- **TASK INSTRUCTIONS**:
According to the mailing list thread on the stats.distributions.py documentation, what does the first of the two proposals suggest adding to each distribution?

- **TEXT PASSAGE**:
■ ■ ■

[SciPy-Dev] stats.distributions.py documentation

Sun Oct 7 14:33:41 EDT 2012

HI Ralf,

Sorry for being so slow at getting back to your comments. I have
definitely not forgotten this mail. However, for the next few weeks I
have to a considerable amount of teaching... Once my workload is a bit
lower, I 'll come up with a plan.

Nicky

On 21 September 2012 21:27, Ralf Gommers <ralf.gommers at gmail.com> wrote:
>
>
> On Sun, Sep 16, 2012 at 11:10 PM, nicky van foreest <vanforeest at gmail.com>
> wrote:
>>
>> Hi,
>>
>> Below are two proposals to handle the documentation of the scipy
>> distributions.
>>
>> The first is to add a set of examples to each distribution, see the
>> list at the end of the mail as an example. However, I actually wonder
>> whether it wouldn't be better to put this stuff in the stats tutorial.
>> (I recently updated this, but given the list below, it is still not
>> complete.) The list below is a bit long... too long perhaps.
>>
>> I actualy get the feeling that, given the enormous diversity of the
>> distributions, it may not be possible to automatically generate a set
>> of simple examples that work for each and every distributions. Such
>> examples then would involve the usage of x.dist.b, and so on, and this
>> is not particularly revealing to first (and second) time users.

■ ■ ■

- **LISTED ENTRIES**:
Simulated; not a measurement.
{"formula": "Tl3TiF6", "space_group": "Immm", "property": "surface energy and band edges", "of": {"face": "(0 1 1)", "terminations": ["TlF, with 2 F at 0.17 Å beneath it as cut", "Tl, with TlF at 1.61 Å beneath it as cut"]}, "method": {"name": "r²SCAN+U (U = 1.4 eV on Ti) on a slab", "program": "dft"}, "notes": ["The cut breaks 8.6 Tl–F (2.66 to 2.69 Å) bonds per nm², for the two new faces together.", "The slab's two sides differ, so its energy and stress are their means, and any pair of numbers is in the order of the terminations.", "With a U, the d or f electrons at a face may have several states, and no other was sought.", "The slab is bare and stoichiometric. A learned potential (PET-OMat) chose its cut.", "The values leave out spin–orbit coupling.", "The remaining notes are on the crystal's structure and ground state.", "In our tests on five chlorides and bromides, the gap in r²SCAN with a U was up to 1.5 eV too narrow. We have tested no fluoride, whose gap may be several eV too narrow.", "With spin–orbit coupling a gap in r²SCAN+U is usually too narrow, so it needn't be nearer the real one than the gap without.", "r²SCAN+U can choose the wrong magnetic order, or give one to a crystal that really has none.", "A U can give moments to a compound with one d electron that really has none, as it does the metal SrVO₃, and VO₂, whose ions really pair.", "With a U, an order of the d orbitals can distort a crystal far more than it really does."], "caution": "Some of these results are doubtful; see the notes after them.", "structure": {"cell": {"a": 5.97, "b": 7.056, "c": 9.308}, "sites": [["Tl", "2a", 0, 0, 0], ["Tl", "4j", 0.5, 0, 0.2869], ["Ti", "2c", 0.5, 0.5, 0], ["F", "4i", 0, 0, 0.2856], ["F", "8n", 0.2518, 0.3158, 0]], "relaxed_in": "r²SCAN+U (U = 1.4 eV on Ti)", "starting_structure": "a calculated one from the Materials Project", "slab": {"atoms": 30, "thickness_A": 16.9, "surface_cell": {"a": 5.97, "b": 6.56, "gamma": 62.9}}}, "values": {"mean_surface_energy_J_per_m2": null, "ionisation_energy_eV": null, "electron_affinity_eV": null}, "ground_state": {"method": "r²SCAN+U", "program": "dft", "energy_above_hull_meV_per_atom": 51, "magnetic_order": "ferromagnetic", "kind_of_order_is_decided_in_this_method": false}, "notes_on_the_results": {"notes": ["Those differ slightly, which adds to the error of any difference between the runs, and can by itself fail a check.", "As cut, the slab has an electric field inside, from a polar cut or from charge that passes between its sides, and it wasn't relaxed. Another termination of this face needn't have one. Such a field tilts a slab's levels, and makes its energy depend on its thickness. So its figures are unreliable, and none is given as a value.", "The remaining notes are on the crystal's structure and ground state.", "The crystal's relaxation began in space group Fm-3m with 10 atoms in the primitive cell, and didn't keep that symmetry.", "Another structure of this formula, one from the Materials Project in space group Immm too but with its atoms arranged differently, lies 6 meV per atom below the crystal.", "The magnetic order is undecided, since the lowest states are too close to rank with confidence."], "on_the_method": {"known_error": "None applies, since it gives no value."}}, "run_times": {"this_property": ["The learned potential PET-OMat, first guess at the structure, which DFT may not use (10 atoms): 8 s on 4 vCPUs (AMD EPYC).", "The learned potential PET-OMat, screening and relaxations of candidate slabs, 3 runs (at most 96 atoms): from 3.4 min (1 face) to 13 min (12 faces) on 16 vCPUs (AMD EPYC), summing to 20 min.", "r²SCAN+U single point, 13 runs (spin-polarised): from 11 s (20 atoms, 40 k-points) to 11 min (60 atoms, 40 k-points, cell with vacuum) on 16 vCPUs, summing to 33 min.", "r²SCAN+U single point, 2 runs (spin-polarised): 37 s (10 atoms, 80 k-points) and 40 s (20 atoms, 30 k-points) on 4 vCPUs (Intel Xeon).", "r²SCAN+U relaxation in a fixed cell, 10 runs (spin-polarised): from 62 s (20 atoms, 30 k-points, 11 steps) to 42 min (60 atoms, 18 k-points, cell with vacuum, 16 steps) on 16 vCPUs, summing to 92 min.", "r²SCAN+U relaxation in a fixed cell, with its SCF unconverged (60 atoms, 6 k-points, spin-polarised, cell with vacuum): 9.7 min on 16 vCPUs (AMD EPYC).", "r²SCAN+U relaxation in a fixed cell (60 atoms, 6 k-points, spin-polarised, cell with vacuum, 24 steps): 2.0 h on 32 vCPUs (AMD EPYC).", "r²SCAN+U single point (30 atoms, 16 k-points, spin-polarised, cell with vacuum): 10 min on 16 vCPUs (AMD EPYC).", "r²SCAN+U single point with band energies (60 atoms, 8 k-points, bands at 17 k-points, spin-polarised, cell with vacuum): 2.0 min on 16 vCPUs (AMD EPYC).", "r²SCAN+U single point with band energies (10 atoms, 45 k-points, bands at 1 k-point, spin-polarised): 17 s on 4 vCPUs (Intel Xeon).", "HSE06 single point with band energies (10 atoms, 45 k-points, bands at 5 k-points, spin-polarised): 13 s on 16 vCPUs (AMD EPYC).", "Together these used 109 vCPU-hours.", "These runs were for 5 cuts of its faces together."]}}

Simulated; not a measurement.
{"formula": "HfZr3O8", "space_group": "P1", "property": "lattice thermal conductivity", "of": {"temperature_K": 300}, "method": {"name": "the phonons' Boltzmann equation with three-phonon, four-phonon and isotope scattering, and wave-like tunnelling between branches, on forces from r²SCAN", "program": "The DFT code, phono3py 4.13 and FourPhonon 1.3, with our own scripts for the force constants", "known_error": "In our test of r²SCAN near 300 K on 44 crystals that are bonded in three dimensions, it lay typically 13% above single crystals' measured values and 50% above polycrystals', and one in ten was off by a factor of 2."}, "notes": ["The conductivity is the ordered model's. Scattering by disorder is left out, so the disordered alloy's may be several times lower, above all where it mixes unlike masses.", "The conductivity is a mean over directions, for the perfect lattice as it is at 0 K, whether or not that survives to this temperature.", "The force constants were fitted to the forces in 296 randomly displaced supercells, with Born charges found by perturbation theory with r²SCAN.", "The strongest bonds set the cubic forces' share, which says little of a loosely held atom.", "The carriers' medians are weighted by the heat that each mode carries, and that of the free path needn't be the product of the other two. These medians follow whichever modes still carry the heat, so more scattering can raise them.", "Branches are counted from the lowest at each wavevector.", "The phonons' mesh has 729 wavevectors, and a listed mode's share of the heat is that of all its equivalent wavevectors together. The modes nearest Γ also stand for the longer waves that the mesh misses, so their shares, and those of the lowest frequencies, depend on the mesh.", "Tunnelling between branches is in the conductivity, and is left out of the shares of the heat and of the medians. Tunnelling isn't calculated again for any figure in grains, with one isotope or without four-phonon scattering.", "The grains' walls are taken to scatter every phonon.", "Wavevectors q are in the reciprocal axes of the conventional cell.", "The values leave out spin–orbit coupling.", "The remaining notes are on the crystal's structure and ground state.", "The gap in r²SCAN is typically 20 to 30% too narrow, by our tests."], "structure": {"cell": {"a": 5.062, "b": 5.088, "c": 5.276, "alpha": 89.92, "beta": 89.98, "gamma": 89.85}, "sites": [["Hf", "1a", 0, 0, 0], ["Zr", "1a", 0.0015, 0.4996, 0.5627], ["Zr", "1a", 0.534, 0.9992, 0.501], ["Zr", "1a", 0.5339, 0.4999, 0.0624], ["O", "1a", 0.1996, 0.8585, 0.6688], ["O", "1a", 0.2, 0.3551, 0.8999], ["O", "1a", 0.3337, 0.8597, 0.1672], ["O", "1a", 0.3392, 0.361, 0.4006], ["O", "1a", 0.732, 0.7508, 0.8025], ["O", "1a", 0.7329, 0.2495, 0.7626], ["O", "1a", 0.8059, 0.7519, 0.3005], ["O", "1a", 0.807, 0.2502, 0.261]], "relaxed_in": "r²SCAN", "starting_structure": "an ordered model of a disordered alloy, made by putting other elements into a structure from the Materials Project or the Crystallography Open Database and relaxing it with the learned potential PET-OMat"}, "values": {"conductivity_W_per_m_K": 8.1, "conductivity_by_axis_W_per_m_K": {"a": 7.8, "b": 8.8, "c": 7.8}, "isotopically_pure_conductivity_W_per_m_K": 8.2, "conductivity_in_100_nm_grains_W_per_m_K": 5.3, "lattice_thermal_diffusivity_mm2_per_s": 2.9, "isochoric_heat_capacity_MJ_per_m3_K": 2.77, "heat_carriers": {"median_free_path_nm": 44, "median_speed_km_per_s": 3.4, "median_lifetime_ps": 11, "percent_of_heat_capacity_that_carries_half_the_heat": 0.78}, "frequency_below_which_heat_is_carried_cm-1": {"50%": 70, "90%": 271}, "percent_of_heat_by_frequency_cm-1": {"0 to 50": 26, "50 to 100": 42, "100 to 150": 11, "150 to 200": 7, "200 to 250": 4, "250 to 300": 2, "300 to 350": 1, "350 to 400": 2, "400 to 450": 2, "over 450": 4}, "percent_of_heat_by_branch": {"1": 24, "2": 32, "3": 20, "4": 1, "5": 1, "6": 2, "7 to 36": 19}, "modes_that_carry_the_most_heat": [{"branch": 3, "at": "q = (0, 1/9, 0)", "equivalent_wavevectors": 2, "frequency_cm-1": 54, "speed_km_per_s": 7.1, "lifetime_ps": 34, "percent_of_heat": 3.5}, {"branch": 3, "at": "q = (1/9, 0, 0)", "equivalent_wavevectors": 2, "frequency_cm-1": 54, "speed_km_per_s": 7.2, "lifetime_ps": 28, "percent_of_heat": 2.9}, {"branch": 3, "at": "q = (0, 0, 1/9)", "equivalent_wavevectors": 2, "frequency_cm-1": 51, "speed_km_per_s": 7.0, "lifetime_ps": 23, "percent_of_heat": 2.2}, {"branch": 2, "at": "q = (0, 1/9, 1/9)", "equivalent_wavevectors": 2, "frequency_cm-1": 44, "speed_km_per_s": 4.1, "lifetime_ps": 57, "percent_of_heat": 1.6}, {"branch": 1, "at": "q = (1/9, 0, 0)", "equivalent_wavevectors": 2, "frequency_cm-1": 26, "speed_km_per_s": 3.6, "lifetime_ps": 60, "percent_of_heat": 1.6}, {"branch": 2, "at": "q = (1/9, 0, −1/9)", "equivalent_wavevectors": 2, "frequency_cm-1": 41, "speed_km_per_s": 3.9, "lifetime_ps": 60, "percent_of_heat": 1.6}, {"branch": 2, "at": "q = (1/9, 0, 0)", "equivalent_wavevectors": 2, "frequency_cm-1": 30, "speed_km_per_s": 4.1, "lifetime_ps": 45, "percent_of_heat": 1.5}, {"branch": 2, "at": "q = (1/9, 1/9, 0)", "equivalent_wavevectors": 2, "frequency_cm-1": 43, "speed_km_per_s": 3.9, "lifetime_ps": 58, "percent_of_heat": 1.5}], "heat_capacity_weighted_anharmonic_linewidth_percent_of_frequency": 1.8, "cubic_forces_at_classical_thermal_displacements_percent_of_harmonic": 12, "four_phonon_percent_of_heat_carrying_phonons_scattering": 3, "tunnelling_percent_of_conductivity": 6}, "ground_state": {"method": "r²SCAN", "program": "dft", "energy_above_hull_meV_per_atom": 18, "magnetic_order": "none"}, "notes_on_the_results": {"notes": ["The conductivity would be 2% higher without four-phonon scattering, and 1% lower in the relaxation-time approximation.", "Our own correction for the longest sound waves, which phono3py's mesh samples poorly, gives 14% of the conductivity.", "A separate calculation of its harmonic spectrum, by frozen waves, found no imaginary mode at its own wavevectors."]}, "run_times": {"this_property": ["Drawing of randomly displaced supercells: 4 s on 4 vCPUs (Intel Xeon).", "r²SCAN single point, 72 runs: from 7 s (48 atoms, 12 k-points) to 17 s (60 atoms, 12 k-points) on 16 vCPUs (AMD EPYC), summing to 14 min.", "r²SCAN single point, 228 runs: from 11 s (36 atoms, 2×2×2 k-mesh) to 37 s (60 atoms, 6 k-points) on 4 vCPUs (AMD EPYC), summing to 78 min.", "r²SCAN DFPT permittivity and Born charges with their ground state (12 atoms, 72 k-points, further k-points of its own for the field's response): 3 s on one H100 GPU.", "phono3py and FourPhonon, phonon Boltzmann transport with three-phonon scattering and randomly sampled four-phonon processes, after a fit of force constants to given forces (12 atoms, 729 three-phonon q-points): 17 min on 16 vCPUs (AMD EPYC).", "Together these used 13 vCPU-hours and 3 s of an H100."]}}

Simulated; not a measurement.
{"formula": "KGa2Cl7", "space_group": "Pna2_1", "property": "relaxed structure and formation energy", "method": {"name": "r²SCAN+rVV10", "program": "dft"}, "notes": ["A learned potential took the relaxation's first steps, and DFT finished it. No distortion of lower symmetry was looked for, except any that an order of spins or orbitals brings, so the crystal may be unstable against one.", "The hull is built from a list of measured and predicted phases of these elements, in the same method. Most of those were relaxed by a learned potential and then loosely by DFT, which in a few left the potential's cell as it was.", "A label such as Ga1 counts that element's sites, in the structure's order.", "The formation energy is relative to bcc K, α-Ga and Cl₂ molecules.", "The gap of a halide in r²SCAN+rVV10 is typically 25 to 35% too narrow, by our tests."], "caution": "Some of these results are doubtful; see the notes after them.", "values": {"formation_energy_eV_per_atom": -1.628, "energy_above_hull_meV_per_atom": 0, "cohesive_energy_eV_per_atom": 3.24, "band_gap_eV": 4.9, "gap_is_direct": true, "least_direct_gap_eV": 4.9, "density_g_per_cm3": 2.62, "volume_Å3_per_atom": 27.0, "magnetic_order": "none", "dimensions_of_bonding": 3, "is_polar": true, "nearest_neighbours_Å": {"Ga–Cl": 2.15, "K–Cl": 3.17}, "neighbours": {"K": "10 Cl at 3.17 to 3.78 Å", "Ga1 and Ga2": "4 Cl at 2.15 to 2.32 Å [GaCl₄ tetrahedron, angles 100 to 116°]", "Cl1, Cl2 and Cl4": "1 Ga at 2.16 to 2.17 Å and 2 K at 3.21 to 3.78 Å", "Cl3, Cl5 and Cl6": "1 Ga at 2.15 Å and 1 K at 3.17 to 3.21 Å", "Cl7": "2 Ga at 2.30 and 2.32 Å (107° apart) and 1 K at 3.58 Å"}, "shortest_distances_of_other_pairs_Å": {"Ga–Ga": 3.72, "K–Ga": 3.97}, "lowest_mixture_of_other_formulas": [{"formula": "KGaCl4", "space_group": "P2_1/c", "share_of_atoms": 0.6, "formation_energy_eV_per_atom": -1.789, "structure_is_from": "the Materials Project"}, {"formula": "GaCl3", "space_group": "P2_1/c", "share_of_atoms": 0.4, "formation_energy_eV_per_atom": -1.366, "structure_is_by_analogy": true}], "energy_above_that_mixture_meV_per_atom": -8}, "measured": ["Measured: volume 28.30 Å³/atom (diffraction)."], "structure": {"cell": {"a": 11.636, "b": 8.72, "c": 10.643}, "sites": [["K", "4a", 0.1151, 0.1197, 0], ["Ga", "4a", 0.1114, 0.6196, 0.1395], ["Ga", "4a", 0.1748, 0.0719, 0.3828], ["Cl", "4a", 0.0054, 0.8102, 0.1979], ["Cl", "4a", 0.0102, 0.1683, 0.3335], ["Cl", "4a", 0.0261, 0.4628, 0.0145], ["Cl", "4a", 0.1604, 0.8665, 0.4968], ["Cl", "4a", 0.2084, 0.5103, 0.2863], ["Cl", "4a", 0.2091, 0.5537, 0.7264], ["Cl", "4a", 0.2462, 0.7488, 0.0184]], "relaxed_in": "r²SCAN+rVV10", "before_relaxation": {"source": "a calculated one from the Open Quantum Materials Database", "space_group": "Pna2_1", "cell": {"a": 12.021, "b": 9.083, "c": 10.663}, "sites": [["K", "4a", 0.1079, 0.1313, 0], ["Ga", "4a", 0.1155, 0.6208, 0.1417], ["Ga", "4a", 0.1766, 0.072, 0.3805], ["Cl", "4a", 0.0108, 0.805, 0.1991], ["Cl", "4a", 0.0134, 0.1596, 0.3341], ["Cl", "4a", 0.0303, 0.4685, 0.0182], ["Cl", "4a", 0.1649, 0.872, 0.4951], ["Cl", "4a", 0.2088, 0.5178, 0.2918], ["Cl", "4a", 0.2137, 0.5606, 0.7206], ["Cl", "4a", 0.2473, 0.7438, 0.0185]]}}, "notes_on_the_results": {"notes": ["Through its 4 Cl, each Ga shares a corner with 1 Ga (Ga–Cl–Ga 107°). That count leaves out K.", "The GaCl₃ in the mixture lies 5 meV per atom below a measured form, which is in space group C2/m (COD 8103997).", "Learned potentials relaxed some other structures of this formula and put them higher, and DFT didn't calculate them, so one may still be lower.", "The relaxed crystal is itself among the listed phases.", "No moments survive from a start with parallel spins.", "The band gap is direct, at Γ."], "on_the_method": {"known_error": "On compounds with a large volume per atom in our tests, it missed measured formation enthalpies by 0.06 eV per atom and volumes by 1.7% on average. Its competing phases and elements may have used any of our builds. Put on one zero, their energies agreed within 0.13 meV per atom in nine of ten, but about one magnetic run in fifty ended in another state."}}, "run_times": {"relaxation_and_ground_state": ["The learned potential PET-MAD, first guess at the structure, which DFT may not use (40 atoms): 19 s on 4 vCPUs (AMD EPYC).", "r²SCAN+rVV10 single point, 2 runs (40 atoms): 19 s (12 k-points, spin-polarised) and 31 s (54 k-points) on 16 vCPUs (AMD EPYC).", "r²SCAN+rVV10 relaxation (40 atoms, 12 k-points, 6 steps): 22 s on 16 vCPUs (AMD EPYC).", "r²SCAN+rVV10 single point with band energies, 2 runs (40 atoms, 12 k-points): 13 s (bands at 4 k-points) and 60 s (bands at 46 k-points) on 16 vCPUs (AMD EPYC).", "Together these used 40 vCPU-minutes."]}}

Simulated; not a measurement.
{"formula": "LaAg4ZnAl2", "space_group": "R-3m", "property": "relaxed structure and formation energy", "method": {"name": "r²SCAN", "program": "dft", "known_error": "On alloys and other crystals with few anions or none in our tests, it missed measured formation enthalpies by 0.05 eV per atom and volumes by 1.5% on average. Its competing phases and elements may have used any of our builds. Put on one zero, their energies agreed within 0.13 meV per atom in nine of ten, but about one magnetic run in fifty ended in another state."}, "notes": ["A learned potential took the relaxation's first steps, and DFT finished it. No distortion of lower symmetry was looked for, except any that an order of spins or orbitals brings, so the crystal may be unstable against one.", "The hull is built from a list of measured and predicted phases of these elements, in the same method. Most of those were relaxed by a learned potential and then loosely by DFT, which in a few left the potential's cell as it was.", "In our tests the cohesive energies of 22 transition metals missed by 0.4 eV per atom on average, and a compound carries its elements' errors in proportion.", "The states at the Fermi level are averaged over about 0.1 eV.", "A label such as Ag1 counts that element's sites, in the structure's order.", "The formation energy is relative to double hcp La, fcc Ag, hcp Zn and fcc Al.", "Our list of phases has no other structure of this formula, so none was compared."], "values": {"formation_energy_eV_per_atom": -0.18, "energy_above_hull_meV_per_atom": 113, "cohesive_energy_eV_per_atom": 3.19, "band_gap_eV": 0.0, "states_at_fermi_level_per_eV_per_atom": 0.42, "unenhanced_sommerfeld_coefficient_mJ_per_K2_per_mol_of_atoms": 1.0, "density_g_per_cm3": 7.31, "volume_Å3_per_atom": 19.59, "magnetic_order": "none", "dimensions_of_bonding": 3, "is_polar": false, "nearest_neighbours_Å": {"Ag–Zn": 2.59, "Ag–Al": 2.62, "La–Ag": 3.24}, "neighbours": {"La": "8 Ag (6 at 3.24 and 2 at 3.71 Å) and 6 Al at 3.57 Å", "Ag1": "3 Zn at 2.71 Å, 4 Al (3 at 2.85 and 1 at 2.94 Å), 6 Ag (3 at 3.08 and 3 at 3.10 Å) and 1 La at 3.71 Å", "Ag2": "1 Zn at 2.59 Å, 3 Al at 2.62 Å, 3 Ag at 3.10 Å and 3 La at 3.24 Å", "Zn": "8 Ag (2 at 2.59 and 6 at 2.71 Å) [cube]", "Al": "7 Ag (3 at 2.62, 3 at 2.85 and 1 at 2.94 Å), 3 Zn at 3.31 Å and 3 La at 3.57 Å"}, "lowest_mixture_of_other_formulas": [{"formula": "LaAg3Al2", "space_group": "Cmmm", "share_of_atoms": 0.375, "formation_energy_eV_per_atom": -0.359, "structure_is_from": "the Materials Project"}, {"formula": "LaZn2Al2", "space_group": "I4/mmm", "share_of_atoms": 0.312, "formation_energy_eV_per_atom": -0.507, "structure_is_from": "the Materials Project"}, {"formula": "Ag", "share_of_atoms": 0.312}], "energy_above_that_mixture_meV_per_atom": 113}, "structure": {"cell": {"a": 4.455, "c": 27.35}, "sites": [["La", "3a", 0, 0, 0], ["Ag", "6c", 0, 0, 0.1356], ["Ag", "6c", 0, 0, 0.4055], ["Zn", "3b", 0, 0, 0.5], ["Al", "6c", 0, 0, 0.243]], "relaxed_in": "r²SCAN", "before_relaxation": {"source": "a calculated one from the Alexandria database", "space_group": "R-3m", "cell": {"a": 4.5, "c": 27.324}, "sites": [["La", "3a", 0, 0, 0], ["Ag", "6c", 0, 0, 0.1352], ["Ag", "6c", 0, 0, 0.4038], ["Zn", "3b", 0, 0, 0.5], ["Al", "6c", 0, 0, 0.2444]]}}, "notes_on_the_results": {"notes": ["No lower state came from starting with parallel or opposed spins."]}, "run_times": {"relaxation_and_ground_state": ["The learned potential PET-MAD, first guess at the structure, which DFT may not use (8 atoms): 12 s on 4 vCPUs (AMD EPYC).", "r²SCAN single point, 6 runs (8 atoms): from 7 s (50 k-points, spin-polarised) to 16 s (722 k-points) on 4 vCPUs, summing to 71 s.", "r²SCAN single point, 3 runs (16 atoms, 128 k-points, spin-polarised, light settings): 9 to 15 s each on 16 vCPUs, summing to 34 s.", "r²SCAN relaxation (8 atoms, 338 k-points, 5 steps): 9 s on 16 vCPUs (AMD EPYC).", "r²SCAN single point with band energies (8 atoms, 338 k-points, bands at 156 k-points): 7 s on 16 vCPUs (AMD EPYC).", "Together these used 19 vCPU-minutes."]}}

■ ■ ■

- **REPLY**:
A set of examples.